JWST Captures First Direct Image of Exoplanet: Low-Mass TWA 7b Discovered Orbiting Infant Star

The James Webb Space Telescope (JWST) has achieved a significant milestone by directly imaging its first new planet, TWA 7b. This discovery marks a major advancement in the field of exoplanet research.

An artist's rendering depicts the James Webb Space Telescope's groundbreaking discovery of exoplanet TWA 7b.

Designated TWA 7b, this newly discovered exoplanet is the lowest-mass planet ever directly imaged outside of our solar system. Its mass is estimated to be only 0.3 times that of Jupiter, or approximately 100 times the mass of Earth. This makes TWA 7b ten times lighter than any exoplanet previously observed through direct imaging.

TWA 7b: A Cosmic Infant

The exoplanet orbits a young, low-mass star named CE Antliae (TWA 7), situated roughly 111 light-years away in the constellation Antlia. The star, identified in 1999, is a member of the TW Hydrae Association, a cluster of stars known for their youth. CE Antliae is estimated to be a mere 6.4 million years old, a cosmic infant compared to our Sun's 4.6 billion years. Its youth and near pole-on orientation relative to Earth made it an ideal target for JWST's imaging capabilities.

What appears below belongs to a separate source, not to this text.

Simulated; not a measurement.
{"step": "CF4* → CF3* + F*", "face": "Mo(110)", "about": "Part of a network of reactions for the thermal atomic layer deposition of Mo on itself. The slab was cut from the crystal at rev-vdW-DF2's lattice (a = 3.149 Å), and is 6.7 Å thick, with its lowest 50% of atoms held. In rev-vdW-DF2's tests of this slab with Cl, CO and an adatom, a finer k-mesh than the energies' moved an energy of adsorption by up to 0.03 eV (1.5%), a wider cell (where the site was the same) by 0.02 eV (0.8%), and more held layers by 0.02 eV (0.9%), where the percentages are of those energies' mean size. ", "method": "Plane-wave PAW DFT in our DFT code. rev-vdW-DF2 made the structures and vibrations, from starts that learned potentials proposed, and r²SCAN+rVV10, optB88-vdW and RPBE are single points on those structures. optB88-vdW is close kin to rev-vdW-DF2, so their agreement shows little, and RPBE has no dispersion, so it binds large fragments too weakly. A star marks what is adsorbed. Each fragment is alone in its cell on a clean face, where a film that grows is crowded and rough. Energies are electronic, with no zero-point energy unless they say so. The slab is Mo64, with its lowest 32 atoms held, in a cell of 1.12 nm² by 25 Å, with a dipole correction. Its k-mesh is 2×2 shifted for structures and 3×3 for energies, which are extrapolated from a Gaussian smearing of 0.2 eV. Each energy had a search for lower electronic states. rev-vdW-DF2's also tested for a magnet, and the other methods have spin only where it found one. Reactants and products are each at their lowest found, and apart, from runs that aren't among those timed here. Free molecules and solids were relaxed in rev-vdW-DF2 too, in cells and meshes of their own, and each method has one cutoff for them and the slab. Atoms count as bonded within 1.22 times the sum of their covalent radii plus 0.1 Å, and hollows of different stacking aren't told apart.", "search": "The learned potential PET-MAD began 18 scans and 40 guesses with the bonds half made, and refined the lowest, which it also tried at 24 other places. Another learned potential climbed from 32 copies of the lowest tops. DFT tried 4 of the lowest paths, and a lower one may exist. Moves between sites and conformers are taken to be faster than the step. One calculator jumped between all these structures, which is the likely cause of any warning on its trajectory's energy.", "known_errors": ["Against 15 barriers of small molecules on Ru, Rh, Ir and NiAl, derived from measurements (three are those of functionals that match molecular beams, one of them RPBE), the mean absolute error was 0.41 eV (46% of the mean size) in rev-vdW-DF2, 0.50 (55%) in r²SCAN+rVV10, 0.35 (39%) in optB88-vdW and 0.16 (18%) in RPBE. On average rev-vdW-DF2 put the 7 from the gas 0.56 eV (77%) too low, the 5 splittings on the surface 0.29 eV (31%) too low and the 3 recombinations 0.28 eV (22%) too high. In rev-vdW-DF2, 29 differences between them of over 0.2 eV (0.87 on average) were 58% off, and 86% had the right sign. So rev-vdW-DF2 missed our pass mark (0.2 eV and 25%, with differences under 50% off and 85% right in sign). RPBE met it. Trends between faces are barely tested. No measured case had a halogen, a precursor or a large ligand, or was on Mo or a silicide.", "A random 162 steps were searched again on PET-MAD alone, about three times as hard and from another seed. In rev-vdW-DF2 its top was over 0.1 eV lower (about 14% of a typical barrier) in 24, and that much higher in 11. Only 10 of the lower ones were converged saddles that lead to the products, and those were at most 0.5 eV lower.", "As a test of the program alone, VASP made r²SCAN+rVV10 single points on the same structures for 83 steps of smaller fragments without spin. Its barriers differed from our DFT code's by a mean 0.003 eV (0.5% of their mean size), and by at most 0.01."], "outcome": "The top is a saddle that was converged on DFT's forces, with a negative curvature along its mode. DFT relaxations from its two sides gave the structures before and after it.", "top_above_the_reactants_eV": {"rev-vdW-DF2": 1.06, "r²SCAN+rVV10": 1.16, "optB88-vdW": 1.0, "RPBE": 1.34, "range": "0.34 eV, 30% of their mean size (0.16 eV without RPBE)"}, "top_above_the_free_molecule_eV": {"rev-vdW-DF2": 0.92, "r²SCAN+rVV10": 0.95, "optB88-vdW": 0.8, "RPBE": 1.4, "range": "0.60 eV, 59% of their mean size (0.15 eV without RPBE)", "signs": "agree"}, "reaction_energy_eV": {"rev-vdW-DF2": -1.81, "r²SCAN+rVV10": -1.99, "optB88-vdW": -1.93, "RPBE": -1.12, "range": "0.87 eV, 51% of their mean size (0.18 eV without RPBE)", "signs": "agree"}, "rates": {"about": "By transition-state theory, at kT/h over the highest in free energy of the top and the two sides, with no tunnelling, diffusion or count of equivalent paths. Where two fragments meet, a constant is per site, and is to be multiplied by both coverages. The adsorbate's atoms vibrate harmonically on a rigid slab, with imaginary modes and those under 50 cm⁻¹ raised to that, which understates the entropy of what is loosely bound.", "°C": [200, 300, 400], "forward": {"rev-vdW-DF2_zero_point_change_to_the_top_eV": -0.08, "rev-vdW-DF2_prefactor_over_the_top_at_300_°C_per_s": "3.8e+12", "log10_rate_constant_per_s": {"rev-vdW-DF2": [2.0, 3.9, 5.3], "r²SCAN+rVV10": [1.0, 3.1, 4.6], "optB88-vdW": [2.6, 4.4, 5.7], "RPBE": [-0.9, 1.5, 3.2], "range": [3.5, 2.9, 2.5], "range_without_RPBE": [1.6, 1.3, 1.1]}}, "backward": {"rev-vdW-DF2_zero_point_change_to_the_top_eV": 0.02, "rev-vdW-DF2_prefactor_over_the_top_at_300_°C_per_s": "7.4e+13", "log10_rate_constant_per_s": {"rev-vdW-DF2": [-17.0, -11.6, -7.8], "r²SCAN+rVV10": [-19.9, -14.0, -9.8], "optB88-vdW": [-17.7, -12.1, -8.3], "RPBE": [-12.6, -7.9, -4.7], "range": [7.3, 6.1, 5.1], "range_without_RPBE": [2.9, 2.4, 2.0]}}, "from_the_gas": {"about": "Of an ideal gas that is trapped at every collision, and then either leaves or takes this step, on 15 sites a nm².", "collisions_per_site_and_s_at_10_Pa": [8600.0, 7800.0, 7200.0], "log10_chance_per_collision": {"rev-vdW-DF2": [-11.5, -9.7, -8.3], "r²SCAN+rVV10": [-11.9, -10.0, -8.6], "optB88-vdW": [-10.3, -8.7, -7.5], "RPBE": [-16.7, -13.9, -11.9], "range": [6.4, 5.2, 4.4], "range_without_RPBE": [1.6, 1.3, 1.1]}}}, "in_rev-vdW-DF2": {"apart": {"CF4*": "no bond to the slab", "F*": "F to 3 Mo", "CF3*": "F to 1 Mo (×2); C to 1 Mo"}, "along_the_path": {"before": {"eV_against_the_top_on_the_structures_mesh": -1.01, "parting_C2–F3_Å": 1.34, "bonded": "no bond to the slab"}, "top": {"eV_against_the_top_on_the_structures_mesh": 0.0, "parting_C2–F3_Å": 1.87, "bonded": "F to 2 Mo"}, "after": {"eV_against_the_top_on_the_structures_mesh": -2.86, "parting_C2–F3_Å": 3.98, "bonded": "F to 1 Mo (×2); C to 1 Mo; F to 3 Mo"}}, "at_the_top": {"bonds_to_the_slab_Å": {"F3–Mo(s)": [2.29, 2.34]}, "own_bonds_Å": {"F1–C2": 1.31, "C2–F4": 1.31, "C2–F5": 1.31}, "bader_charge_e": -0.39, "bader_charges_e": {"F1": -0.62, "C2": 2.12, "F3": -0.65, "F4": -0.61, "F5": -0.63}, "work_function_eV": {"clean": 4.84, "with_it": 4.42}, "d_band_centre_of_the_bonded_atoms_when_clean_eV": -0.21, "moment_of_the_cell_μB": 0.31, "largest_move_of_a_slab_atom_Å": 0.07, "wavenumbers_cm-1": "401i 19 21 24 71 108 131 226 248 504 508 660 908 1256 1263", "structure_Å": "F1 0.00 0.00 3.70; C2 0.78 -1.04 3.55; F3 1.57 -0.86 1.86; F4 1.78 -1.06 4.39; F5 0.12 -2.18 3.53; Mo(s) 1.85 -2.30 0.04; Mo(s) 0.83 0.31 0.04"}}, "notes": ["No barrier was sought between the gas and its adsorbed state."], "run_times": ["a search for a fragment's poses with the learned potential PET-MAD (69 atoms): 383 s on 16 vCPUs (AMD EPYC).", "a search for a step's saddles with the learned potential PET-MAD (69 atoms): 1,498 s on 16 vCPUs (AMD EPYC).", "rev-vdW-DF2 search for a saddle and its ends in our DFT code, with the learned potential PET-MAD choosing the steps, 3 runs (69 atoms): 705 to 2,306 s each on 16 vCPUs (AMD EPYC).", "rev-vdW-DF2 relaxation of a slab in our DFT code (64 atoms): 29 s on 16 vCPUs (AMD EPYC).", "rev-vdW-DF2 single point on a slab in our DFT code, with a search for lower electronic states, 4 runs (64 to 69 atoms): 20 to 620 s each on 16 vCPUs (AMD EPYC, Intel Xeon).", "r²SCAN+rVV10 single point on a slab in our DFT code, with a search for lower electronic states, 3 runs (64 to 69 atoms): 166 to 660 s each on 16 vCPUs (AMD EPYC).", "optB88-vdW single point on a slab in our DFT code, with a search for lower electronic states, 3 runs (64 to 69 atoms): 41 to 378 s each on 16 vCPUs (AMD EPYC).", "RPBE single point on a slab in our DFT code, with a search for lower electronic states, 3 runs (64 to 69 atoms): 45 to 304 s each on 16 vCPUs (AMD EPYC).", "searches for saddles and their ends with a learned potential, and not DFT (69 atoms): 19 s on one shared H100.", "rev-vdW-DF2 force constants of an adsorbate by finite differences in our DFT code, 2 runs (69 atoms): 589 to 1,223 s each on 16 vCPUs (AMD EPYC)."]}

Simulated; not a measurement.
{"material": "R-3m As(0001) on R-3m CdCl₂(0001)", "family": "metals on semiconductors and insulators", "design": {"substrate": "CdCl2", "film": "As", "fit": 1}, "method": "One abrupt interface between two stoichiometric slabs in vacuum, at 0 K, with the film strained to the substrate. Indices are on the axes of each space group's standard setting. Each crystal was relaxed beforehand in r²SCAN+rVV10 in VASP. The learned potential PET-MAD ranked its faces and endings, and with D3 chose the arrangement, and but for magnetic metals and some other magnets set the film's thinning and inner displacements and each slab's far face, which DFT holds as they are. r²SCAN+rVV10 in our DFT code (PAW, 480 eV, dipole correction) relaxed up to 6 Å on each side of the interface, and the same atoms of each slab alone, for up to three pairs of endings. The values are those of the pair with the highest work of separation less the cost of its two cuts, which is the potential's less what the bare slabs gain in DFT. Band edges are those of the unstrained bulk crystals in HSE06, plus any spin–orbit shift from r²SCAN in VASP, lined up by the atoms' potentials in each slab's middle, and followed to the interface along any field there.", "check_against_measurements": {"summary": "The barriers were compared with published measurements on 249 pairs, whatever face was measured and with a pair's two barriers related by its measured gap, and were 0.45 eV off for electrons and 0.53 for holes (root mean square), with the largest misses on wide gaps. Their differences between two substrates under one metal beat predicting none, though for electrons only narrowly without the gaps of over 5 eV, but those between two metals on one substrate didn't: they were 0.44 eV off against 0.38, though 70% of those measured at 0.2 eV or more had the right sign. The works were compared with those of 62 pairs, mostly from liquid drops on ceramics or glass and then raised by 28% (the median by which the solid metals' calculated surface energies exceed their liquids' measured surface tensions), and were 0.76 J/m² too high on average, most of all on nitrides, SiC and diamond, and their differences were worse than predicting none (1.04 against 0.54 J/m²). The dipole is unchecked. Where two metals' barriers were calculated to differ by 0.65 eV or more, the measured difference was typically a third of that, so a ranking of metals is the calculation's, and may not hold in real contacts. The 25 electron barriers that were calculated at 0.6 eV or less, with 1.5 eV or more for holes, were 0.5 eV too low on average. About a fifth of the library was added after this comparison: most of its magnets, ordered alloys and semimetals, every crystal of over 24 atoms, and those with Pr, Nd or a noble gas. Eleven electron barriers with those metals, seven of them Cr's, were then 0.77 eV off, or 0.43 without Cr on BN, which was 2.2 eV too low. Three more were stopped unfinished.", "properties": {"electron barrier": {"bar": "missed, with an error in a change of substrate of 0.63 eV, against a bar of 0.40 and 1.31 for predicting no change", "least_change_taken_as_resolved": "0.65 eV"}, "hole barrier": {"bar": "missed, with an error in a change of substrate of 0.80 eV, against a bar of 0.40 and 1.71 for predicting no change", "least_change_taken_as_resolved": "0.8 eV"}}, "failed": {"a barrier's change between two metals on one substrate": "an error of 0.44 eV, against a bar of 0.40 and 0.38 for predicting no change", "work of separation": "an error in a change of 1.04 J/m², against a bar of 0.45 and 0.54 for predicting no change"}}, "known_limit": "Against measurements of liquid metals on crystals with a gap, this method's works of separation did worse than predicting no change. They are those of ideal, clean faces, and can be many times the measured ones, above all on diamond, SiC and nitrides. Our DFT code often warns that a k-mesh, which is shifted off Γ, lacks the crystal's symmetry. For 107 bulk crystals with that warning, the HSE06 gaps were within 0.1 eV of VASP's. Its effect on the slabs is untested.", "warnings": ["Nothing tests how far the two crystals would react in time, or whether this interface could be grown. Other faces, endings or oxygen contents can give very different values."], "caution": "Some of these results are doubtful; see the notes after them.", "substrate": {"formula": "CdCl2", "space_group": "R-3m", "lattice_lengths_A": [3.84, 3.84, 17.376], "face": "(0001)", "cells_in_the_ending": 1, "outer_planes_before_relaxing": "Cl, Cd at 1.4 Å, Cl at 2.9 Å", "on_the_relaxed_bare_face": "each element's outermost atom lies at a depth of 0.0 Å for Cl and 1.4 Å for Cd", "hse06_gap_eV": 4.86, "r2scan_rvv10_gap_without_spin_orbit_coupling_eV": 4.06, "spin_orbit_coupling_included": true, "bare_ionisation_energy_eV": 8.77, "bare_electron_affinity_eV": 3.91}, "film": {"formula": "As", "space_group": "R-3m", "lattice_lengths_A": [3.765, 3.765, 10.711], "face": "(0001)", "cells_in_the_ending": 1, "outer_planes_before_relaxing": "As, As at 1.3 Å", "note": "The lattice lengths are the unstrained crystal's, and the bare levels the strained film's.", "bare_work_function_eV": 4.6}, "fit": "1 cell of As(0001) on 1 of CdCl₂(0001), with [11-20] along [1-210], in 12.8 Å² and 20 atoms; the film is strained by +2.0% and +2.0% in the plane and −4.1% along its normal", "values": {"electron_barrier_eV": 0.67, "hole_barrier_eV": 4.19, "work_of_separation_J_per_m2": 0.25, "shortest_distance_across_A": 3.77, "interface_dipole_eV": 0.02}, "standard_errors": {}, "definitions": {"electron_barrier_eV": "The substrate's conduction edge less the Fermi level.", "hole_barrier_eV": "The Fermi level less the substrate's valence edge.", "work_of_separation_J_per_m2": "The energy to part the interface into two relaxed slabs, with the film still strained.", "shortest_distance_across_A": "The shortest distance between an atom of the substrate and one of the film.", "interface_dipole_eV": "How far joining raises the film's levels against the substrate's, from where a common vacuum level puts them."}, "search": ["the learned potential PET-MAD, with D3's dispersion, relaxed 32 placings, and has a work of separation of 0.30 J/m² for this one", "CdCl₂ ends, before relaxing and in one cell of its face, in Cl, Cd at 1.4 Å, Cl at 2.9 Å", "As ends, before relaxing and in one cell of its face, in As, As at 1.3 Å"], "other_endings": [], "bonding": "shortest distance across 3.77 Å (As–Cl, the film's atom first); contacts within 1.17 times their covalent radii and 0.7 Å of both atoms' shortest: none", "structure": {"cell_A": [[3.84, 0.0, 0.0], [-1.92, 3.326, 0.0], [0.0, 0.0, 50.4]], "symbols": "Cl Cd Cl Cl Cd Cl Cl Cd Cl Cl Cd Cl As As As As As As As As", "substrate_atoms": 12, "positions_from_the_learned_potential_A": [[1.92, 1.11, 7.68], [1.92, 3.32, 9.13], [-0.0, 2.22, 10.56], [1.92, 3.33, 13.52], [-0.0, 2.22, 14.96], [1.92, 1.11, 16.4], [-0.0, 2.22, 19.32], [1.92, 1.11, 20.75], [1.92, 3.33, 22.19], [1.88, 1.1, 25.14], [1.88, 3.32, 26.55], [-0.04, 2.21, 28.01], [-0.08, 2.19, 42.72], [1.84, 3.3, 41.45], [1.83, 1.08, 39.26], [-0.09, 2.19, 38.01], [1.83, 3.3, 35.83], [1.84, 1.08, 34.58], [-0.08, 2.2, 32.35], [1.84, 3.3, 31.09]], "relaxed_positions_A": [[1.92, 1.11, 7.68], [1.92, 3.32, 9.13], [-0.0, 2.22, 10.56], [1.92, 3.33, 13.52], [0.0, 2.22, 14.96], [1.92, 1.11, 16.4], [0.0, 2.22, 19.32], [1.92, 1.11, 20.75], [1.92, 3.33, 22.19], [1.88, 1.1, 25.13], [1.88, 3.32, 26.57], [-0.04, 2.21, 28.0], [-0.07, 2.19, 42.71], [1.85, 3.3, 41.45], [1.84, 1.08, 39.26], [-0.08, 2.19, 38.01], [1.84, 3.3, 35.83], [1.84, 1.08, 34.58], [-0.09, 2.2, 32.36], [1.83, 3.31, 31.09]], "largest_force_eV_per_A": 0.024}, "notes_on_the_results": {"warnings": ["As has few states at its Fermi level, which its faces, strain or doping can therefore move, and it's calculated without spin–orbit coupling."]}, "run_times": ["structure search with the learned potential PET-MAD and D3 (20 atoms): 66 s on 16 vCPUs (AMD EPYC).", "r²SCAN+rVV10 potentials and edges of a bulk crystal in our DFT code (3 atoms): 5 s on 16 vCPUs (AMD EPYC).", "HSE06 band edges of a bulk crystal in our DFT code (3 atoms): 5 s on 16 vCPUs (AMD EPYC).", "r²SCAN+rVV10 relaxation of a slab in our DFT code, 3 runs (8 to 20 atoms): 20 to 73 s each on 16 vCPUs (AMD EPYC, Intel Xeon).", "r²SCAN+rVV10 single point of a slab in our DFT code, 3 runs (8 to 20 atoms): 35 to 141 s each on 16 vCPUs (Intel Xeon)."]}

Infrared Vision Unlocks Planetary Secrets

The discovery of TWA 7b relied on infrared imaging. Young, low-mass planets emit thermal radiation in the infrared spectrum. JWST's Mid-Infrared Instrument (MIRI), equipped with a coronagraph, was crucial in this observation.

A coronagraph blocks the intense light of a star, enabling the detection of faint, nearby objects like exoplanets. By employing high-contrast imaging techniques, the JWST team detected a faint infrared source embedded within the debris disc surrounding TWA 7.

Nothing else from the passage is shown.